▶ _Work to complete_
Using the passage on sub-block DIO in XFS, decide whether each statement agrees with it. Reply yes or no for each, and quote the words that decide the matter.
(a) Sub-block DIO is optimistically dispatched under exclusive locking.
(b) The args structure for iomap_dio_rw() avoids having to modify the API every time another setup parameter is added to the DIO submission code.
(c) The block aligned path needs the extra complexity that supports better unaligned DIO submission concurrency.
━━ Passage provided
[RFC] xfs: reduce sub-block DIO serialisation

Dave Chinner <david@xxxxxxxxxxxxx> · Tue, 12 Jan 2021 12:07:40 +1100

Hi folks,

This is the XFS implementation on the sub-block DIO optimisations
for written extents that I've mentioned on #xfs and a couple of
times now on the XFS mailing list.

It takes the approach of using the IOMAP_NOWAIT non-blocking
IO submission infrastructure to optimistically dispatch sub-block
DIO without exclusive locking. If the extent mapping callback
decides that it can't do the unaligned IO without extent
manipulation, sub-block zeroing, blocking or splitting the IO into
multiple parts, it aborts the IO with -EAGAIN. This allows the high
level filesystem code to then take exclusive locks and resubmit the
IO once it has guaranteed no other IO is in progress on the inode
(the current implementation).

This requires moving the IOMAP_NOWAIT setup decisions up into the
filesystem, adding yet another parameter to iomap_dio_rw(). So first
I convert iomap_dio_rw() to take an args structure so that we don't
have to modify the API every time we want to add another setup
parameter to the DIO submission code.

I then include Christophs IOCB_NOWAIT fxies and cleanups to the XFS
code, because they needed to be done regardless of the unaligned DIO
issues and they make the changes simpler. Then I split the unaligned
DIO path out from the aligned path, because all the extra complexity
to support better unaligned DIO submission concurrency is not
necessary for the block aligned path. Finally, I modify the
unaligned IO path to first submit the unaligned IO using
non-blocking semantics and provide a fallback to run the IO
exclusively if that fails.
━━━━
━━ Given data
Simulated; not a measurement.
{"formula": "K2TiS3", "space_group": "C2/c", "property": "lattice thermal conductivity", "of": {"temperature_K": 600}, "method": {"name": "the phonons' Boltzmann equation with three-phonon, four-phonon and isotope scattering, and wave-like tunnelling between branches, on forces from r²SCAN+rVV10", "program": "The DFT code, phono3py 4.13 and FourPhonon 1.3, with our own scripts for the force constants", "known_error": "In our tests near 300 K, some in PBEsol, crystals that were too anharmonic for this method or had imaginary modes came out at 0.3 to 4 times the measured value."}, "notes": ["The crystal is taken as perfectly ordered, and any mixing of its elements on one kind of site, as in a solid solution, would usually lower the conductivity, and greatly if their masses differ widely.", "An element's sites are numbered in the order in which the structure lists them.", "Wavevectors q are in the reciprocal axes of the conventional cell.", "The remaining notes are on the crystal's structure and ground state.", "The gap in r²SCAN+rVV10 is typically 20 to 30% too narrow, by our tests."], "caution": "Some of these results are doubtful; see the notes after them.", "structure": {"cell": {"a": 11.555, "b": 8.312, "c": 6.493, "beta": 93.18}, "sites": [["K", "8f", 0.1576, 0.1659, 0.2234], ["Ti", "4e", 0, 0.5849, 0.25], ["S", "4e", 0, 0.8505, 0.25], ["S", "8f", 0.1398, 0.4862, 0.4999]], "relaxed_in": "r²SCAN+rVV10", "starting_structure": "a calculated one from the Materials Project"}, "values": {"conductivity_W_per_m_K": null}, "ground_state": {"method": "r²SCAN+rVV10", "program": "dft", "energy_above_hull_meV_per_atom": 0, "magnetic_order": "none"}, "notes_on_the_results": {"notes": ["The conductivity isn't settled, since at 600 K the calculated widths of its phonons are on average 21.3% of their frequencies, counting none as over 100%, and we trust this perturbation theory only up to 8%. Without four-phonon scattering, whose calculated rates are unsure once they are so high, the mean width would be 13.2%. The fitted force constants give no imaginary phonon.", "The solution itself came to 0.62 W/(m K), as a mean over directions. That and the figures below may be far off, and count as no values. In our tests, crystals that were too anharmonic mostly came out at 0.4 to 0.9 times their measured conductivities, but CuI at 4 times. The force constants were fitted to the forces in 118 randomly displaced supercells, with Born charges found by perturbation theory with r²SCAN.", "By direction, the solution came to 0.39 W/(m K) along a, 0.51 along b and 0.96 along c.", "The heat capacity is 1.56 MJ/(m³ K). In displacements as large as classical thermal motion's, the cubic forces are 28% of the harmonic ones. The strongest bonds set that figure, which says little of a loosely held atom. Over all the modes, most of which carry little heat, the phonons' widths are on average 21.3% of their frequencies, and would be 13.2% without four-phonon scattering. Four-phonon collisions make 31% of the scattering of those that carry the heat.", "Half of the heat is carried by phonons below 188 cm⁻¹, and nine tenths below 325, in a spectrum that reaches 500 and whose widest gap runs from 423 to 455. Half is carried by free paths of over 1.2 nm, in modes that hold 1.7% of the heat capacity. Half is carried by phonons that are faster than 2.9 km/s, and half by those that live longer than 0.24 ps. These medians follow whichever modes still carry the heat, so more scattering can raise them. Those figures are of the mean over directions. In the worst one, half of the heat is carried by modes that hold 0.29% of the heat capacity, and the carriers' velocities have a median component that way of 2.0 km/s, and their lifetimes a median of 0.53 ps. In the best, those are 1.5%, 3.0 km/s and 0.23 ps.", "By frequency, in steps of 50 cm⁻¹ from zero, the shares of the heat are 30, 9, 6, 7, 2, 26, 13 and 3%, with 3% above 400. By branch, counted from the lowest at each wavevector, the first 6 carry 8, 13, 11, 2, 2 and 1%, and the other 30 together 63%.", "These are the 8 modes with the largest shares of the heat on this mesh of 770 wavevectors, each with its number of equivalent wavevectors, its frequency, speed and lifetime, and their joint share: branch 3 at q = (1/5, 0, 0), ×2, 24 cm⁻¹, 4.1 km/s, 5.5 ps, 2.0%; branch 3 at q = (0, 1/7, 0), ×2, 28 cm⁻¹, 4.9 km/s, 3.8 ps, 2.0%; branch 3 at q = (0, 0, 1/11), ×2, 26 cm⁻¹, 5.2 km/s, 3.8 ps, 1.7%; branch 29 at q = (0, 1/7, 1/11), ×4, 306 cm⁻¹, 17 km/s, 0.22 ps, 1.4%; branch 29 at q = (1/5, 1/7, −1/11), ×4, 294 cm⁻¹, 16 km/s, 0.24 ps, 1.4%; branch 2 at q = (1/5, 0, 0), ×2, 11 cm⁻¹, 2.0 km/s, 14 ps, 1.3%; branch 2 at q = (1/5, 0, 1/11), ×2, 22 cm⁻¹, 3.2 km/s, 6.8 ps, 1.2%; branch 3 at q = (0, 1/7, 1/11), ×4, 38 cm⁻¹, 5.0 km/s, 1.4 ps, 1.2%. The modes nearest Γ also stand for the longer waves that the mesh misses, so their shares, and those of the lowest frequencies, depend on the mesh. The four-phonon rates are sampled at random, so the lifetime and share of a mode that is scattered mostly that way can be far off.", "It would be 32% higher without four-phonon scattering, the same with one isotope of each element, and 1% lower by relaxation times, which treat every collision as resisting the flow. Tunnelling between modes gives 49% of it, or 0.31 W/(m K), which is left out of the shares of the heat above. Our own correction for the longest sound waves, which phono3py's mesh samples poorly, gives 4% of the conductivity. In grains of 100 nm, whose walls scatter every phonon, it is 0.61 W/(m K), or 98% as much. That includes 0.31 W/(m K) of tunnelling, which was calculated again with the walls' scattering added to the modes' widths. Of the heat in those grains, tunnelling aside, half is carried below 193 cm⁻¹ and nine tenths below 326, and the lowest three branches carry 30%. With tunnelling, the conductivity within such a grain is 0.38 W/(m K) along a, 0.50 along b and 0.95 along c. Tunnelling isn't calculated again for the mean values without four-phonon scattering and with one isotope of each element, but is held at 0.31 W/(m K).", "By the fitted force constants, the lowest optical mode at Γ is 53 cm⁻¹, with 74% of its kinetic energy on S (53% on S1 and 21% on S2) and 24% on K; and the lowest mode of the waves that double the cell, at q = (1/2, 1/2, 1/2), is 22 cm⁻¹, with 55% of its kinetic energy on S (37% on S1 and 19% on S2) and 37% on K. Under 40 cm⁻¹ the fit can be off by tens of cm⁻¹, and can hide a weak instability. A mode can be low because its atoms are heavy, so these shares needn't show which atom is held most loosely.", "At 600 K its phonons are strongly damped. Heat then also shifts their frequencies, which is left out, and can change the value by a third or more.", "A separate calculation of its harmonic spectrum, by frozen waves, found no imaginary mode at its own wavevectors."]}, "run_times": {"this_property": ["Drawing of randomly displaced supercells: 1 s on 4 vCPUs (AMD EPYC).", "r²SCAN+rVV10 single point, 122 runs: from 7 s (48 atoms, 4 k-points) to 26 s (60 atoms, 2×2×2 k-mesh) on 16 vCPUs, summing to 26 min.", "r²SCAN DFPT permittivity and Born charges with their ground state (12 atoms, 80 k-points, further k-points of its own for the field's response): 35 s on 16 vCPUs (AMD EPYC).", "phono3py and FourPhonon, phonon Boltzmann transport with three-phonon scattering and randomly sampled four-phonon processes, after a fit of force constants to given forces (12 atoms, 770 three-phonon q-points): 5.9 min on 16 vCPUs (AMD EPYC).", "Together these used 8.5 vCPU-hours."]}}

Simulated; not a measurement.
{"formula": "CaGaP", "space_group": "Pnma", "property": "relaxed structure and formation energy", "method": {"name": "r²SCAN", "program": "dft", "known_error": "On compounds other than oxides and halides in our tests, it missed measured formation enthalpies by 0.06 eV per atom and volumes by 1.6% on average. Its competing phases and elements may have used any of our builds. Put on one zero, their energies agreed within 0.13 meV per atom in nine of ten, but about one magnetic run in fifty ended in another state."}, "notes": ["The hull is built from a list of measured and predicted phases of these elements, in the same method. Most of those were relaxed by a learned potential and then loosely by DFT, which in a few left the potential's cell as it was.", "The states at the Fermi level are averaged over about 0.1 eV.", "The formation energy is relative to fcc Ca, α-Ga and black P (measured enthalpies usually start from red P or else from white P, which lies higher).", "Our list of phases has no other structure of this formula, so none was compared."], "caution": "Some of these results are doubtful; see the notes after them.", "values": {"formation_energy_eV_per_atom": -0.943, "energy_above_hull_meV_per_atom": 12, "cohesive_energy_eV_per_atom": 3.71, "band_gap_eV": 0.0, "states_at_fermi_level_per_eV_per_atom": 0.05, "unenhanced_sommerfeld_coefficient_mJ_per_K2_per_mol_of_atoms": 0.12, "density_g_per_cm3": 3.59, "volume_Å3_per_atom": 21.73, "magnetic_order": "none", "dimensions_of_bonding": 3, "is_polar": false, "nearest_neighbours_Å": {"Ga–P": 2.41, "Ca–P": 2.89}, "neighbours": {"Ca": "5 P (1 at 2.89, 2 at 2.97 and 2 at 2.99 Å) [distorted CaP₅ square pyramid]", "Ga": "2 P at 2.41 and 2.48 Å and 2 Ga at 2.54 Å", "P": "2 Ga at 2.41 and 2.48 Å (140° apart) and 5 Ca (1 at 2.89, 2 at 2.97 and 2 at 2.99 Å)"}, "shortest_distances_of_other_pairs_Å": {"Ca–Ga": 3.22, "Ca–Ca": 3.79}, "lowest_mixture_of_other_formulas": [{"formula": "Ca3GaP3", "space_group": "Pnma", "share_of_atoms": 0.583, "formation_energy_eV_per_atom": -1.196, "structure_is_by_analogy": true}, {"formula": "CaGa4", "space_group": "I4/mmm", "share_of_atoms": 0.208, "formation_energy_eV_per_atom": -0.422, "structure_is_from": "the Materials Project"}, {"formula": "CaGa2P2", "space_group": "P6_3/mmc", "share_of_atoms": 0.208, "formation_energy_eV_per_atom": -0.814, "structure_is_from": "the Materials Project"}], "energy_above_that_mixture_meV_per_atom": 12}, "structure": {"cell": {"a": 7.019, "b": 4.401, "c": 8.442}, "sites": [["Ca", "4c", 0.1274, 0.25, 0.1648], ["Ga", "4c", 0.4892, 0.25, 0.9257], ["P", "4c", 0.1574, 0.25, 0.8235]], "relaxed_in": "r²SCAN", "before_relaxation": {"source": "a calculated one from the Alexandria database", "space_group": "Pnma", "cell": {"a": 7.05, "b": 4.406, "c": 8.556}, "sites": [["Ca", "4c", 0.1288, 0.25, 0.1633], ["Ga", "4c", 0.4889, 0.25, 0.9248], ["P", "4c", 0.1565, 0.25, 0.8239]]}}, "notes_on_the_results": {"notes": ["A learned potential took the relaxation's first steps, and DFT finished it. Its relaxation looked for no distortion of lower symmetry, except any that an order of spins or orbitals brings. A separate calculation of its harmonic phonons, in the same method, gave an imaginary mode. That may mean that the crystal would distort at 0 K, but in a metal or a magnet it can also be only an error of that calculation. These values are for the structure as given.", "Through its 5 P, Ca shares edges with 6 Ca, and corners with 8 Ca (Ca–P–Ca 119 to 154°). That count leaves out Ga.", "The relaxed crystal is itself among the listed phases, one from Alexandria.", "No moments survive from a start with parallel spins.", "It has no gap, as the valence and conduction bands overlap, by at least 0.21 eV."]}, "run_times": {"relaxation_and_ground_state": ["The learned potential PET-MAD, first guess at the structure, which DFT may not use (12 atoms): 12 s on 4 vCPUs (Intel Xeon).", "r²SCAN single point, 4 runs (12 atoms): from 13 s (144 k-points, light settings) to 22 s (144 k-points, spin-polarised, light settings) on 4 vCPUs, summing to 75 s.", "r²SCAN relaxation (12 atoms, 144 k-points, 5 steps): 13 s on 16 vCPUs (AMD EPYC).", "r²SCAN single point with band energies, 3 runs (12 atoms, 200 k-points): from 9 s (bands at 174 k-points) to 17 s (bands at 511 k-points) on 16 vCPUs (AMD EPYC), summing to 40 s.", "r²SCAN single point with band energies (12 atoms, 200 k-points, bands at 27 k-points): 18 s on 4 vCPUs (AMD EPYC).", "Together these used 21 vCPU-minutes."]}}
━━━━
▶ _Written reply_
(a) No: "without exclusive locking"
(b) Yes: "so that we don't have to modify the API every time we want to add another setup parameter to the DIO submission code"
(c) No: "not necessary for the block aligned path"